Below are some records. Return exactly the lines from the one containing "First-principles data" through the one containing "r²SCAN shifted to the HSE06 gap predicts", both included, and only those.

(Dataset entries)

*** Begin section ***

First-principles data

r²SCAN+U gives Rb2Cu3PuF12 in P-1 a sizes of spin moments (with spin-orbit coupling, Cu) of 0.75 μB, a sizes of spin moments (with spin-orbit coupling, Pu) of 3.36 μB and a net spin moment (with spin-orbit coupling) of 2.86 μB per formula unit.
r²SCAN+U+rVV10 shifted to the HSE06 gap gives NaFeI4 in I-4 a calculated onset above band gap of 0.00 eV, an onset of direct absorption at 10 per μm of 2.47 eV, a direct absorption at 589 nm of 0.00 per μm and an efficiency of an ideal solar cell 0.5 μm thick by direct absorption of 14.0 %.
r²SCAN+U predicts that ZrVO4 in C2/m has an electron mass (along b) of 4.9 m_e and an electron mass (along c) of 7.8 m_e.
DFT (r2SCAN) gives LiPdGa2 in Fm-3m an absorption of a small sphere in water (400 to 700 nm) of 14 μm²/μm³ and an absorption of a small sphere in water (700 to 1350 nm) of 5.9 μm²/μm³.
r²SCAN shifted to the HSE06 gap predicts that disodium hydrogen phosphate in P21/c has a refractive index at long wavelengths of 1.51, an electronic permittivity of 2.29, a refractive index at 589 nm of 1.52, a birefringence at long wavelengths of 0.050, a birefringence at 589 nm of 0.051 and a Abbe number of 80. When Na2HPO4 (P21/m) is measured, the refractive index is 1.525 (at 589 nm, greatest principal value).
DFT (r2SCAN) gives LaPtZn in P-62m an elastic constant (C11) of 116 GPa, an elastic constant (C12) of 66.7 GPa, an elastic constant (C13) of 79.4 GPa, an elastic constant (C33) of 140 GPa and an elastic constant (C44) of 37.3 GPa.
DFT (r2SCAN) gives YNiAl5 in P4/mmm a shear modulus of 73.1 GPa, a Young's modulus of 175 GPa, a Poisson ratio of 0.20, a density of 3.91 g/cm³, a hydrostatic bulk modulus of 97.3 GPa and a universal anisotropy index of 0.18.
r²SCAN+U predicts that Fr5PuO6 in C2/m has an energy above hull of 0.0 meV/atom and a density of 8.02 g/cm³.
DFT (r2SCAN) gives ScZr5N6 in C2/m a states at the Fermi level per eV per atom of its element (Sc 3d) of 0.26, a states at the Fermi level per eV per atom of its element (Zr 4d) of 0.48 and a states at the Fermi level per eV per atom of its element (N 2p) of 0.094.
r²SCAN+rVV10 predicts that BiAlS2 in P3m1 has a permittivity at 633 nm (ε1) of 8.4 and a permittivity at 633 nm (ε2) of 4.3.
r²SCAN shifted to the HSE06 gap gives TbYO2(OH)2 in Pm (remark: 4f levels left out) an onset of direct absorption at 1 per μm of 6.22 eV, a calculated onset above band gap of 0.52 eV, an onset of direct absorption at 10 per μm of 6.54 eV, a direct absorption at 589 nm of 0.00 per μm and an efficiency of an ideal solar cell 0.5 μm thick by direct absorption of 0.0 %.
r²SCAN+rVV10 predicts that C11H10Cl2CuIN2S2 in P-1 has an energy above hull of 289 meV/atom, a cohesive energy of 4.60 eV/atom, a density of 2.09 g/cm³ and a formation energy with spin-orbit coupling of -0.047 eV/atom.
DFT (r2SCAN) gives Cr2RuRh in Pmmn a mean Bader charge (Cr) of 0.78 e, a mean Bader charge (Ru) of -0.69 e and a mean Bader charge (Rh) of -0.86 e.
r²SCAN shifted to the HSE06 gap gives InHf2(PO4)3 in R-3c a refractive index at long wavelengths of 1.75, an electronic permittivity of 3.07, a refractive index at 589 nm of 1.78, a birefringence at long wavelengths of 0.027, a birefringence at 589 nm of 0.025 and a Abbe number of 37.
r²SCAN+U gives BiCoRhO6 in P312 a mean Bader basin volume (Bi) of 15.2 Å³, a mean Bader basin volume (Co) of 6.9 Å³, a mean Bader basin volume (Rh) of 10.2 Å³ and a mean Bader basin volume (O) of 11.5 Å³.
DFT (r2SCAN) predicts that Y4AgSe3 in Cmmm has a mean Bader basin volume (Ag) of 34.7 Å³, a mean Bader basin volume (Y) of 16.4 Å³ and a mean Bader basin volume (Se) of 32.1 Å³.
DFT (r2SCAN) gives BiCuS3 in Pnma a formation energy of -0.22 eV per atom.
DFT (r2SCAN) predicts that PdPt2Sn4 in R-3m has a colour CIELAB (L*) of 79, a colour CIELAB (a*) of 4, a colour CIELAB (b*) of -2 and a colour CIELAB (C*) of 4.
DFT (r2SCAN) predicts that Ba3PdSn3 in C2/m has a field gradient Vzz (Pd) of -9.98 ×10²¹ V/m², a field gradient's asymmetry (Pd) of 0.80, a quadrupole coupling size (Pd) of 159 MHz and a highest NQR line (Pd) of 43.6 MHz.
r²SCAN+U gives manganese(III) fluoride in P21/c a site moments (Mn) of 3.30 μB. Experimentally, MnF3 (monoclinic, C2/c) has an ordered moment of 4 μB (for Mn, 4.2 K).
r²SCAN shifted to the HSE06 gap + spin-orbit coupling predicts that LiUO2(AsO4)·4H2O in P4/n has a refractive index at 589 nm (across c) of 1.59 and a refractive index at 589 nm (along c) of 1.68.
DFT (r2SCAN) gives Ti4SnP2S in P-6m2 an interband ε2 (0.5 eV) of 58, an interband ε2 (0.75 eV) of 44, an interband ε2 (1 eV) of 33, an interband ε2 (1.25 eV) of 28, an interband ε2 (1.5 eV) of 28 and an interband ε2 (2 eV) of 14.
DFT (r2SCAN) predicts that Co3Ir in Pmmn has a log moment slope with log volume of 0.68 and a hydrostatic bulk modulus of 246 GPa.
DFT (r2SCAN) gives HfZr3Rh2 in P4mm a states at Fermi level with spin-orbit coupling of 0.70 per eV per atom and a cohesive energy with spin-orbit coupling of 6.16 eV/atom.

*** End section ***
*** Begin section ***

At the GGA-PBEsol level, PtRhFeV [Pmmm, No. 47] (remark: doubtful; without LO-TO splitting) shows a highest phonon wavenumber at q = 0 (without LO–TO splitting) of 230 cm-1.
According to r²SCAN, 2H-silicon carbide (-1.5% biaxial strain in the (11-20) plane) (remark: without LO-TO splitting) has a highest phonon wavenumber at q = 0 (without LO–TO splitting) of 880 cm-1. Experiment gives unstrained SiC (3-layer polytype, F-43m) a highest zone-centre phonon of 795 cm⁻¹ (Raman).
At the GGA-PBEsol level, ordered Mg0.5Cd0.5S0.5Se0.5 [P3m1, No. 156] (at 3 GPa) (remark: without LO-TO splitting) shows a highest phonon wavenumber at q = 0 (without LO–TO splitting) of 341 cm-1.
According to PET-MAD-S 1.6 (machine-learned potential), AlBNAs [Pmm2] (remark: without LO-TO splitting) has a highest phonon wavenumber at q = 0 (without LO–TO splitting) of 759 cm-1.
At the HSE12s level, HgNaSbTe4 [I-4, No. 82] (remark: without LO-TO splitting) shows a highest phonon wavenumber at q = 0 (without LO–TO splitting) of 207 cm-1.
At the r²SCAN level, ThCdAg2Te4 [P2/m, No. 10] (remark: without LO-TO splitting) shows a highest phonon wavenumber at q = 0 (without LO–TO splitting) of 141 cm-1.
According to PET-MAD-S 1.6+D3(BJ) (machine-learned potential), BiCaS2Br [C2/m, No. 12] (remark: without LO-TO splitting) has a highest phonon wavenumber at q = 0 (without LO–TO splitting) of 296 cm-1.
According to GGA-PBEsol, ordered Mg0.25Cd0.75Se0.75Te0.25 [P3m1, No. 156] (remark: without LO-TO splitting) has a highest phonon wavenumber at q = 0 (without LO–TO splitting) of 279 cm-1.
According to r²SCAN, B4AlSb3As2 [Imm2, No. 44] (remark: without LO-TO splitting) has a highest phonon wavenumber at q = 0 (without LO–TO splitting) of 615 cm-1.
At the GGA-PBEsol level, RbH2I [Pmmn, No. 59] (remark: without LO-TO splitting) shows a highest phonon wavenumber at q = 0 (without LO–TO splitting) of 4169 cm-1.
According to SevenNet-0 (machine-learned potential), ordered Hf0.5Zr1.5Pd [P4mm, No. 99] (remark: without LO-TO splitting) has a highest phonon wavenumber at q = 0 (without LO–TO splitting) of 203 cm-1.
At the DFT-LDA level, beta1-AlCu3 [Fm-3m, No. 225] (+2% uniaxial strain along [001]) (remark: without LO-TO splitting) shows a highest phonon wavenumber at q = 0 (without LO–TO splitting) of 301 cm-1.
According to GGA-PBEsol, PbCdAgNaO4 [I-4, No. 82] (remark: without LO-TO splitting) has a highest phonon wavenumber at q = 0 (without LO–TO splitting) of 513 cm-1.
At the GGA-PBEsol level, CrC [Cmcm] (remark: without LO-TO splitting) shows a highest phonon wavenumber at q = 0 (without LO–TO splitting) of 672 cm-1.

*** End section ***
*** Begin section ***

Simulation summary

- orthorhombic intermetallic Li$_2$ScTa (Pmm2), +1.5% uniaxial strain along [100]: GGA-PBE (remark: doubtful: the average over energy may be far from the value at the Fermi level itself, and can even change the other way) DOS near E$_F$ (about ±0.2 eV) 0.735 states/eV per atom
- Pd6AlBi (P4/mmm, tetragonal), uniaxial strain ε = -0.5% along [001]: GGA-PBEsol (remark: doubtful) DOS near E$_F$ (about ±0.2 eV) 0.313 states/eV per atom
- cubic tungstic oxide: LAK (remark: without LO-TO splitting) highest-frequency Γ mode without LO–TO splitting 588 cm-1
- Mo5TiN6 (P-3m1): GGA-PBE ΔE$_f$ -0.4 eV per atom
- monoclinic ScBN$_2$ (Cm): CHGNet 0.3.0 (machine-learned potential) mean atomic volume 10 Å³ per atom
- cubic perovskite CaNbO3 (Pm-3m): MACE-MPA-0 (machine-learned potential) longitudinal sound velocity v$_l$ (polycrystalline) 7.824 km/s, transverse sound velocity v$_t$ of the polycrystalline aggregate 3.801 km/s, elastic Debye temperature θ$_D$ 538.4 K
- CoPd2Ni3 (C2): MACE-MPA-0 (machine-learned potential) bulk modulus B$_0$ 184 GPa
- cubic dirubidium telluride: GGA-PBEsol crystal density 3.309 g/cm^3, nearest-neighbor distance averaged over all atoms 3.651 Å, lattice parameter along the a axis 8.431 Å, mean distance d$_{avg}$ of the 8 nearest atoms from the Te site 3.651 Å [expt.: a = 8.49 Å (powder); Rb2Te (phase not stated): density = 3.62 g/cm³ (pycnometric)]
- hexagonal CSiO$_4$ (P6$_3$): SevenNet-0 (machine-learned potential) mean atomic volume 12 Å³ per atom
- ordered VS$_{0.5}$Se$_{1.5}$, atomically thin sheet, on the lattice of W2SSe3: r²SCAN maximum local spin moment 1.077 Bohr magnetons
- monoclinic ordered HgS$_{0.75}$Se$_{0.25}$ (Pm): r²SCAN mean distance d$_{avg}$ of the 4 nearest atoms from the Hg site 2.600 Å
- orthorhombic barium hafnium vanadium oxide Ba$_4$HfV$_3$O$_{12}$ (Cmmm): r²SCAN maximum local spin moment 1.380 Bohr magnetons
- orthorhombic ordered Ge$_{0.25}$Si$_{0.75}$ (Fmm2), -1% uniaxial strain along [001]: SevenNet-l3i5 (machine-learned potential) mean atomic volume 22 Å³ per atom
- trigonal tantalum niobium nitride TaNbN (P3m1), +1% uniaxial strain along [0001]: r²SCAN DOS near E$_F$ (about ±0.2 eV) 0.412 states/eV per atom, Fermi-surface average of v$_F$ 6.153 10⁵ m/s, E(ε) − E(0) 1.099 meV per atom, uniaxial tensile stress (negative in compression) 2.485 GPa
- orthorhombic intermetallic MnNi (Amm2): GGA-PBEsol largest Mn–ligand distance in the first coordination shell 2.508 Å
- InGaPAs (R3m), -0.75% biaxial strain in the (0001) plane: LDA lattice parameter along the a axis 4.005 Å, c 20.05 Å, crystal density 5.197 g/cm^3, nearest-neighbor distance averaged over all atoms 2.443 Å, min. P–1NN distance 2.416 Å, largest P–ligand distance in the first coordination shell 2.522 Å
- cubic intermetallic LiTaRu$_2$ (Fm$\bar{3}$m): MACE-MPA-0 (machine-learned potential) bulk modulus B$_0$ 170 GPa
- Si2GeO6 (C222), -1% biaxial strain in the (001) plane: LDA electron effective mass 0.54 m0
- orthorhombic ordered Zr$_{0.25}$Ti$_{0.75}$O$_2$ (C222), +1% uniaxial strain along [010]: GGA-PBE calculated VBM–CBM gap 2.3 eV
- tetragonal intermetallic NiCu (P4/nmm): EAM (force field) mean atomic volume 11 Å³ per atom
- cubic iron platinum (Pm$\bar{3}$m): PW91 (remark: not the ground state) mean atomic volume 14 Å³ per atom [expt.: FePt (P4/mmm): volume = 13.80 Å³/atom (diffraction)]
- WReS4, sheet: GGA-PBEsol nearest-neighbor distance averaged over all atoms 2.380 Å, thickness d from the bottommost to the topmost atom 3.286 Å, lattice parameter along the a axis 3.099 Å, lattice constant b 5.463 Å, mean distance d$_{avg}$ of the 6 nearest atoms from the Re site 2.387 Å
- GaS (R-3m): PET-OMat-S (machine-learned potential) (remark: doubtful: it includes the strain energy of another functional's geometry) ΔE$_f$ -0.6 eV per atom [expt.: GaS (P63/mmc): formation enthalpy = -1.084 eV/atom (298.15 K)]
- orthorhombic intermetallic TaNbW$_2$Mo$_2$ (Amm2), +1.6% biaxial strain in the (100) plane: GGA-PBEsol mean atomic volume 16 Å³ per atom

*** End section ***

Answer:
First-principles data

r²SCAN+U gives Rb2Cu3PuF12 in P-1 a sizes of spin moments (with spin-orbit coupling, Cu) of 0.75 μB, a sizes of spin moments (with spin-orbit coupling, Pu) of 3.36 μB and a net spin moment (with spin-orbit coupling) of 2.86 μB per formula unit.
r²SCAN+U+rVV10 shifted to the HSE06 gap gives NaFeI4 in I-4 a calculated onset above band gap of 0.00 eV, an onset of direct absorption at 10 per μm of 2.47 eV, a direct absorption at 589 nm of 0.00 per μm and an efficiency of an ideal solar cell 0.5 μm thick by direct absorption of 14.0 %.
r²SCAN+U predicts that ZrVO4 in C2/m has an electron mass (along b) of 4.9 m_e and an electron mass (along c) of 7.8 m_e.
DFT (r2SCAN) gives LiPdGa2 in Fm-3m an absorption of a small sphere in water (400 to 700 nm) of 14 μm²/μm³ and an absorption of a small sphere in water (700 to 1350 nm) of 5.9 μm²/μm³.
r²SCAN shifted to the HSE06 gap predicts that disodium hydrogen phosphate in P21/c has a refractive index at long wavelengths of 1.51, an electronic permittivity of 2.29, a refractive index at 589 nm of 1.52, a birefringence at long wavelengths of 0.050, a birefringence at 589 nm of 0.051 and a Abbe number of 80. When Na2HPO4 (P21/m) is measured, the refractive index is 1.525 (at 589 nm, greatest principal value).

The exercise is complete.